What you are asked to do –
Using the text on Palo Altans and virtue signaling, answer these questions:
(a) On what date was it uploaded?
(b) What was the subject of the previous week's post?
(c) What title did the writer give the blog?

Palo Altans and their Virtue Signaling

Uploaded: Nov 17, 2019

Self-righteous. Pretentious. Sanctimonious. The list of choice adjectives applied to people who take “eco-friendly” actions goes on. Why is it that we so love to hate the “tree huggers”? Think: drivers of EVs and hybrids, cyclists, vegans, people who compost, and so on. Does even a small part of your brain mumble “Yuck, those preachy, self-satisfied poseurs”?

I was thinking about this when I wrote last week’s post on Zero Waste Party Packs. I was pretty sure the “virtue signaling” accusation would be trotted out, so I aimed to cover it this week. Though I deflected it by focusing more on kids’ parties (can you virtue signal to kids?), the tenth or so comment was pretty much on target.

The thing is, I get it. Who likes to be preached at? Who likes to be judged? One of the reasons I titled this blog “A New Shade of Green” is because it is so important for us to develop inclusive and positive attitudes to being environmentally-friendly, and to collectively welcome changes that reduce emissions and help us to adapt to the changing climate. We shouldn’t need to worry about evading or embracing claims of moral superiority.

So I thought I’d hold up this phrase “virtue signaling” to the light so we can examine it. What does it mean, who uses it and why, and what is its impact?

Information supplied –
Relaxed structures from a DFT study of the coincidence interface of Al(111) with Al2-terminated α-Al2O3(0001)

They can include metastable forms and reference structures, such as a clean host or a free molecule. Learned potentials proposed many of the starting structures, and made any amorphous part.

Task solution –
(a) November 17, 2019
(b) Zero Waste Party Packs
(c) "A New Shade of Green"